The first impression that is obtained from a reading of the paragraph of the aide-mémoire transcribed above is that the said document [Page 818] does not take into account the fact that the Dominican Republic is a member of the United Nations and that, as such, has fulfilled and is fulfilling all its duties and obligations and therefore deserves respect and consideration on the part of its friends and allies.

The present Dominican Government was freely elected by constitutional methods, in the month of May 1942, with the circumstance that this election had more ballots cast than any other in our history. On that occasion there occurred a normal change of government in the Dominican Republic in virtue of the rule of rotation of power.

. . . . . . . . . . . . . .

The affirmation that during recent years it has not been possible to perceive that democratic principles have been observed in the Dominican Republic—either in theory or in practice—is altogether inexact.

[Here follows a laudatory account of the Dominican Party and its accomplishments.]


The Government of the Dominican Republic has laid great stress on keeping in harmony with that of the United States of America with respect to its needs for military and strategic supplies. This determination was considerably strengthened and increased after the United States entered the war and, with that country, the Dominican Republic.

In this connection it may be asserted that the Washington Government knows for certain and with all exactitude the military possibilities of this country and is perfectly aware of the fact that we cannot get along with the arms which we now possess.

. . . . . . . . . . . . . .

. . . the armament possessed by the Dominican Army is inadequate and even insufficient for the internal security of the country; it is absolutely impossible for the Dominican Government to cooperate in the defense of the Hemisphere with the war materiel which it now possesses.

. . . . . . . . . . . . . .

The export license requested by the Dominican Ambassador and discussed in the aide-mémoire handed by His Excellency the Assistant Secretary of State refers to ammunition—supplementary materiel—the acquisition of which will not in any way be able to change the present status of our armament, because it is not substantial materiel. This ammunition is intended to keep at a minimum of defensive efficiency the national forces, declared inadequate by American experts.

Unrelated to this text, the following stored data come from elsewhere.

Predictions of a model fitted to DFT.

At the ML-r²SCAN+rVV10 level, Rb₂LiLaSb₂ [Ibam, No. 72] shows a CBM effective mass of 1.19 m_e.
At the ML-r²SCAN+rVV10 level, the CuAl2-structured ditungsten boride (101)–nickel(111) interface (remark: this method failed a lab check) shows a work of separation of 4.98 J/m2.
At the ML-DFT-PBEsol level, Th₄In₄Si₂C₉ [P3̄m1, No. 164] shows an estimated Eg of 0.00 eV.
According to ML-r²SCAN+rVV10, amorphous Al34Sc24Ti21Sr21 oxynitride with 25% N (remark: a learned potential made the glass) has a formation energy E_f of -2.90 eV/atom.
According to ML-DFT-HSE06, interstitial Bi in Bi4NiS7 [C2/m] (remark: further charges may be stable) has an E(+/0) - E_VBM of 1.49 eV.
According to an ML model of a dielectric-dependent hybrid + SOC, PbZr0.25Hf0.75O3/SrSnO3 on NaTaO3(001) (remark: this method failed a lab check) has a band offset VBM(PbZr₀.₂₅Hf₀.₇₅O₃) − VBM(SrSnO₃) of 1.62 eV.
According to ML-r²SCAN+rVV10, R-3m RbErO2(0001) on R-3c AlF3(10-14) (remark: this method failed a lab check) has a work of separation of 0.30 J/m2.
According to ML-DFT-r2SCAN, Sr₂Pt₃Zn₄S [P4̄m2, No. 115] has an estimated Eg of 0.00 eV.
According to ML-r²SCAN with HSE06 band edges, MgEr on an indium arsenide (001) substrate (remark: this method failed a lab check; 4f levels left out) has an n-type barrier height of -0.64 eV.
According to ML-DFT-r2SCAN, Hf3Zr6TaB2Ru12 [P-6m2] has an estimated Eg of 0.00 eV.
According to ML-HSE06 on a learned potential's paths, O migration by the vacancy mechanism in PbSr3Ti4O12 [P4/mmm] (charge: -2, path: the easiest) has a diffusion barrier of 0.56 eV.
According to ML-DFT-r2SCAN, NaGa₂As₂ [R3̄m, No. 166] has a formation energy of -0.44 eV/atom.
At the ML-DFT-HSE06 level, Mg vacancy in Zn4MgS5 [I-4m2] (remark: further charges may be stable) shows an E(0/−) - E_VBM of 1.05 eV.
According to ML-r²SCAN with HSE06 band edges, an O-for-As substitution (O_As) in Cd₃SiAs₂S₂ [P4̄m2, No. 115] (remark: further charges may be stable) has an E(+/0) - E_VBM of 1.17 eV.
According to ML-DFT-r2SCAN, Zr₆Pd₅Ge [Cmmm, No. 65] has an estimated Eg of 0.00 eV.
At the ML-DFT-r2SCAN level, the (010) surface of NiHf(BO3)2 [P2/c] shows a specific surface energy of 0.95 J/m2.
At the ML-r²SCAN+rVV10 level, SnGaNbO₆ [Cm, No. 8] shows an estimated Eg of 2.65 eV.
According to ML-DFT-HSE06, Rb₂PuO₂Cl₄ [C2/m, No. 12] has a high-frequency dielectric constant of 2.71.
According to ML-DFT-r2SCAN, AuCu on an InGaAs₂(110) substrate has a specific interfacial energy of 0.67 J/m2.
According to ML-DFT-r2SCAN, the MgS(100) surface [I4cm, No. 108] has an ionization potential (IP) of 6.25 eV.
According to ML-r²SCAN+rVV10 with HSE06 band edges, Fddd Sc2Se3(001) on C2/c LuNbO4(010) has a band offset VBM(Sc₂Se₃) − VBM(LuNbO₄) of 3.70 eV.
At the ML-DFT-r2SCAN level, the ErScSi(001) surface [P4/nmm, No. 129] shows a work function Φ of 2.73 eV.
According to ML-r²SCAN+rVV10, the InGeS₃(0001) surface [P3̄1m, No. 162] (from the bulk band edges) has an ionization potential (IP) of 6.38 eV.
According to ML-r²SCAN+rVV10 with HSE06 band edges, monolayer GaTe on ZrSiS (remark: this method failed a lab check) has an n-type barrier height of 1.21 eV.
According to ML-r²SCAN with HSE06 band edges, CaGe on a cadmium telluride (110) substrate (remark: this method failed a lab check) has an n-type barrier height of -0.25 eV.
According to ML-r²SCAN+rVV10, Ce3In4Ge [I4/mcm] has a formation energy of -0.63 eV/atom.
According to ML-r²SCAN on a learned potential's paths, Sc vacancy hopping in Ti₂CSc [P4/mmm, No. 123] (path: the easiest) has a diffusion barrier of 1.41 eV.
At the ML-r²SCAN+rVV10 with HSE06 band edges level, a Li-for-Sr substitution (Li_Sr) in orthorhombic inverse perovskite Sr₃SiO (remark: further charges may be stable) shows an E(0/−) - E_VBM of 0.00 eV.
At the ML-HSE06 + SOC level, the InₓGa₁₋ₓAs (x = 0.4375)/GaAs₁₋ₓPₓ (x = 0.875) heterojunction, pseudomorphic on InP(001) (remark: this method failed a lab check) shows a band offset CBM(GaAs₀.₁₂₅P₀.₈₇₅) − CBM(In₀.₄₃₇₅Ga₀.₅₆₂₅As) of 0.35 eV.
According to ML-RPBE, the AgRhGeS₄(011) surface [Imma, No. 74] has an oxygen adsorption energy calculated with the RPBE functional of 1.21 eV.
At the ML-r²SCAN+U level, NaBiSnO4 [P4/nmm] shows a formation energy of -1.66 eV/atom.
According to ML-r²SCANh, LiReAg₂O₇ [P1̄, No. 2] has an estimated Eg of 1.65 eV.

. . . . . . . . . . . . . .

  1. Handed to the Assistant Secretary of State (Braden) by the Dominican Ambassador (Garcia Godoy) on January 14, 1946. Copy transmitted to Ciudad Trujillo in instruction 500, January 25.
  2. Foreign Relations, 1945, vol. ix, p. 993.
  3. December 7, 1941.
  4. The English text of the aide-memoire was not available to the translator when this translation was made.—TC [Footnote in the file translation.]